Pinocchio isn't the only classic Disney character featured in Giulia's room. She also has a Donald Duck toy leaning against the foot of her bed. Donald Duck was created by Disney in 1934, so it would have been very popular in the time when Luca is set. Perhaps Giulia relates to him because they both have a tendency to babble and to let their tempers get the better of them.

Related: Luca: Every Story Reveal In The Pixar Movie’s Credits

One of Enrico Casarosa's biggest influences when making Luca was acclaimed Italian filmmaker Federico Fellini. In particular, there are several nods in Luca to Fellini's 1954 film La Strada. A poster for it can be seen in the main piazza on the same stretch of wall as the 20,000 Leagues Under the Sea poster, and the fishing boat at the start of the movie is called Gelsomina, which is the name of La Strada's protagonist.

While the concept of a sea creature who grows curious about life on land and transforms into a human has a lot in common with Disney's The Little Mermaid, fans of Studio Ghibli films are more likely to associate Luca with Hayao Miyazaki's film Ponyo. Casarosa has said that Miyazaki was another one of his main influences since the Ghibli co-founder is known for his films about children exploring magical worlds. The name Portorosso is a deliberate nod to Miyazaki's 1992 film Porco Rosso.

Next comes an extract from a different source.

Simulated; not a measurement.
{"formula": "C8H24Cl6N2Re", "space_group": "Fm-3m", "property": "magnetic ground state among collinear orders", "method": {"name": "r²SCAN+rVV10", "program": "dft", "known_error": "On insulators without a U in our tests, it told rightly whether a magnet has a net moment or is an antiferromagnet in 124 of 135, missed measured ordered moments by 0.4 μB on average, and gave an order to 9 of 22 that really have none. Its competing phases and elements may have used any of our builds. Put on one zero, their energies agreed within 0.13 meV per atom in nine of ten, but about one magnetic run in fifty ended in another state."}, "notes": ["The moments are spins alone, and a site's is that within a sphere whose radius is about 0.4 of its atom's shortest bond.", "The values with spin–orbit coupling rest on a further run, with no atom moved and the spins started along c. All the others leave it out.", "Without a U, the gap in r²SCAN+rVV10 of a compound with moments on an open d shell can be several times too narrow.", "With spin–orbit coupling a gap in r²SCAN+rVV10 is usually too narrow, so it needn't be nearer the real one than the gap without.", "The magnetic orders were compared without spin–orbit coupling, which is strong on Re, and can change which is lowest."], "caution": "Some of these results are doubtful; see the notes after them.", "values": {"magnetic_order": "ferromagnetic", "kind_of_order_is_decided_in_this_method": false, "net_moment_μB_per_formula_unit": 3.0, "magnetisation_T": 0.066, "site_moments_μB": {"Re": 1.83, "Cl": 0.05}, "with_spin_orbit": {"sizes_of_spin_moments_μB": {"Re": 1.79}, "net_spin_moment_μB_per_formula_unit": 2.94}, "without_it_on_the_same_k_points": {"sizes_of_spin_moments_μB": {"Re": 1.83}, "net_spin_moment_μB_per_formula_unit": 3.0}, "list_of_orders": [{"order": "spins opposed in 2/3 of the Re–Re pairs at 9.10 Å", "energy_meV_per_magnetic_atom": -0.2}, {"order": "spins opposed in half of the Re–Re pairs at 9.10 Å", "energy_meV_per_magnetic_atom": -0.2}, {"order": "parallel spins", "energy_meV_per_magnetic_atom": 0}, {"order": "no moments", "energy_meV_per_magnetic_atom": 1662}]}, "structure": {"cell": {"a": 12.864}, "sites": [["N", "8c", 0.25, 0.25, 0.25], ["H", "96k", 0.1348, 0.1348, 0.2668], ["Re", "4a", 0, 0, 0], ["C", "32f", 0.317, 0.317, 0.317], ["Cl", "24e", 0.1839, 0, 0]], "relaxed_in": "r²SCAN+rVV10", "starting_structure": "a measured one from the Crystallography Open Database"}, "ground_state": {"method": "r²SCAN+rVV10", "program": "dft", "energy_above_hull_meV_per_atom": 100}, "notes_on_the_results": {"notes": ["By their coarse meshes of k-points, the list's energies can be several meV off.", "In a separate calculation of its elastic constants at 0 K, a strain lowered the structure's energy, so it came out mechanically unstable. These values are for it undistorted.", "The magnetic order is undecided, since the lowest states are too close to rank with confidence. One of them has opposed spins and no net moment, and the values are for another. The spins lie 9.1 Å or more apart and hardly couple, so they would be paramagnetic at all but the lowest temperatures.", "No state is clearly lower than this one, of those found from four collinear starts. The list's distances and energies, per Re, are from rougher runs with fewer k-points, on the structure relaxed from parallel spins. With the full k-points, and relaxed only where that promised a gain, the best other state lies 0.2 meV per Re lower. That is so slight that parallel spins are shown by convention. In the list, the state at +1662 is a metal.", "Other spin states of Re were relaxed from the one that is given, of a net 3 μB per Re, with any net moment held. They kept its symmetry, so another distortion could lower them. The state of 1 μB lies 1467 meV per Re higher. Holding a net 5 μB per Re in place of 3 costs 4.8 eV with no atom moved, so that wasn't relaxed."]}}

As Luca says goodbye to his family and to Alberto at the end of the movie, the train that he and Gina get on has the number 94608 on the front. This is the zip code for Pixar Animation Studios in Emeryville, California. It's a particularly poignant reference since Luca is heading off to school to pursue his dreams, and Pixar is a dream destination for animators looking to pursue their craft with one of the most acclaimed animation studios in Hollywood.

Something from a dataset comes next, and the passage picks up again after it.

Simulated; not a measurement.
{"formula": "KLiS", "space_group": "P6_3/mmc", "property": "band gap under pressure", "method": {"name": "r²SCAN, from cells of slightly less and more volume with the shape and atoms relaxed, at 0 K", "program": "our DFT code", "known_error": "In our tests of r²SCAN on nine mostly stiff crystals without moments, the gap's dE/d ln V was on average 1.0 eV from the measured one and its dE/dP 7 meV per GPa, though a soft crystal's error per GPa can be many times that."}, "notes": ["The remaining notes are on the crystal's structure and ground state.", "A real form can lie above another if it is made at high pressure or temperature. DFT can also misrank two forms, as r²SCAN puts rutile above anatase, and hcp Co above bcc.", "The gap in r²SCAN is typically 20 to 30% too narrow, by our tests."], "caution": "The crystal's structure or ground state is in some doubt; see the notes after the results.", "structure": {"cell": {"a": 4.194, "c": 8.953}, "sites": [["K", "2a", 0, 0, 0], ["Li", "2c", "1/3", "2/3", 0.25], ["S", "2d", "1/3", "2/3", 0.75]], "relaxed_in": "r²SCAN", "starting_structure": "a calculated one from the Materials Project"}, "values": {"gap_slope_with_pressure_meV_per_GPa": 147, "gap_slope_with_log_volume_eV": -4.23, "least_direct_gap_slope_with_log_volume_eV": -4.23, "hydrostatic_bulk_modulus_GPa": 28.8}, "ground_state": {"method": "r²SCAN", "program": "our DFT code", "energy_above_hull_meV_per_atom": 51, "band_gap_eV": 3.36, "magnetic_order": "none"}, "repeats": [{"of": "a calculation under pressure", "report": ["This is VASP's calculation of the response to pressure, in r²SCAN, after the crystal was relaxed again.", "Under pressure: with 2% less and more volume (steps of 0.02 in ln V), and the shape and atoms relaxed, the pressure changes by +0.62 and −0.55 GPa, which is a bulk modulus of 29.2 GPa.", "The r²SCAN gap changes by +87 meV when squeezed and by −87 meV when stretched, so dE/d ln V is −4.34 eV and dE/dP is 148.8 meV per GPa.", "The gap stays direct, so the least direct gap has the same slope.", "In our tests in r²SCAN, its moduli then differed from our DFT code's by 3 to 7%.", "To allow for noise, this repeat takes a kink 1.5 times as large as a first run would. It may leave a strained cell's shape less fully relaxed, and doesn't refine its search for the band edges."], "run_times": {"this_calculation": ["The learned potential PET-OMat, finite-difference Hessian to precondition DFT's relaxation, 6 runs (6 atoms): 1 to 9 s each on 4 vCPUs (AMD EPYC), summing to 16 s."]}}], "notes_on_the_results": {"notes": ["With 2% less and more volume (steps of 0.02 in ln V), and the shape and atoms relaxed, the pressure changes by +0.60 and −0.55 GPa, which is a bulk modulus of 28.8 GPa. Each 1% of volume changes a by 0.25% and c by 0.50%.", "The r²SCAN gap changes by +85 meV when squeezed and by −84 meV when stretched, so dE/d ln V is −4.23 eV and dE/dP is 146.8 meV per GPa.", "The gap stays direct, so the least direct gap has nearly the same slope.", "The remaining notes are on the crystal's structure and ground state.", "The crystal lies 51 meV per atom above another structure of this formula, one from the Materials Project in space group P4/nmm."]}, "run_times": {"this_property": ["Our DFT code, r²SCAN relaxation in a fixed cell, 5 runs (6 atoms, 405 k-points, 1 step): 10 to 11 s each on 4 vCPUs (Intel Xeon), summing to 53 s.", "Our DFT code, r²SCAN single point with band energies, 3 runs (6 atoms, 108 k-points, bands at 39 k-points): 8 s each on 4 vCPUs (Intel Xeon), summing to 24 s.", "Together these used 5.1 vCPU-minutes."]}}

It's a blink-and-you'll-miss-it moment, but Luca includes an Easter egg for Pixar's 2015 movie, Inside Out. During the race, as Giulia gets on her bike and starts riding up the hill, a woman can be seen holding a baby swaddled in a familiar-looking blanket and hat. Casarosa confirmed (via Twitter) that this baby is intended as an easter egg to baby Riley from Inside Out.

This Luca Easter egg is a nice detail to show how the titular character is able to make his solo entry into the race at the end of the movie. Before Luca and Alberto enter the town of Portorosso for the first time, an old bike is visible in the water. Casarosa has confirmed that this bike is the one that Luca uses to enter the race when he splits the team, which explains why the bike is covered in seaweed and dripping wet.